## YOUR INSTRUCTIONS
The expected output is the complete listing, copied word for word.

## RECORDED INFORMATION
::::::::::

* Ce2O2Se [No. 164]: PBEsol+SOC magnetic moment 0.38 μB per atom
* Zr2SSeTe2 [No. 156], at a pressure of 1.5 GPa: HSE06+D3(BJ) V/N 24.4 Å³ per atom
* Fr2Mn2BrCl5 [Amm2], +2.4% uniaxial strain along [100]: MVS (remark: not the ground state) magnetic moment 1.00 μB per atom
* 27R-SiC [R3m], -1% uniaxial strain along [0001]: r²SCAN+D3(BJ) mean electronic dielectric constant ε_∞ 6.593, zero-frequency electronic refractive index (directional average) 2.568, signed birefringence (n_ε − n_ω) 0.032; vs experimental value: unstrained SiC (6-layer polytype, P63mc): size of the birefringence = 0.043 (at 589 nm, Thibault's sodium-light value); unstrained SiC (trigonal): refractive index = 2.654 (293 K); unstrained SiC (α): electronic permittivity = 6.7 (from n squared)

::::::::::

## SOLUTION TO THIS PROBLEM
* Ce2O2Se [No. 164]: PBEsol+SOC magnetic moment 0.38 μB per atom
* Zr2SSeTe2 [No. 156], at a pressure of 1.5 GPa: HSE06+D3(BJ) V/N 24.4 Å³ per atom
* Fr2Mn2BrCl5 [Amm2], +2.4% uniaxial strain along [100]: MVS (remark: not the ground state) magnetic moment 1.00 μB per atom
* 27R-SiC [R3m], -1% uniaxial strain along [0001]: r²SCAN+D3(BJ) mean electronic dielectric constant ε_∞ 6.593, zero-frequency electronic refractive index (directional average) 2.568, signed birefringence (n_ε − n_ω) 0.032; vs experimental value: unstrained SiC (6-layer polytype, P63mc): size of the birefringence = 0.043 (at 589 nm, Thibault's sodium-light value); unstrained SiC (trigonal): refractive index = 2.654 (293 K); unstrained SiC (α): electronic permittivity = 6.7 (from n squared)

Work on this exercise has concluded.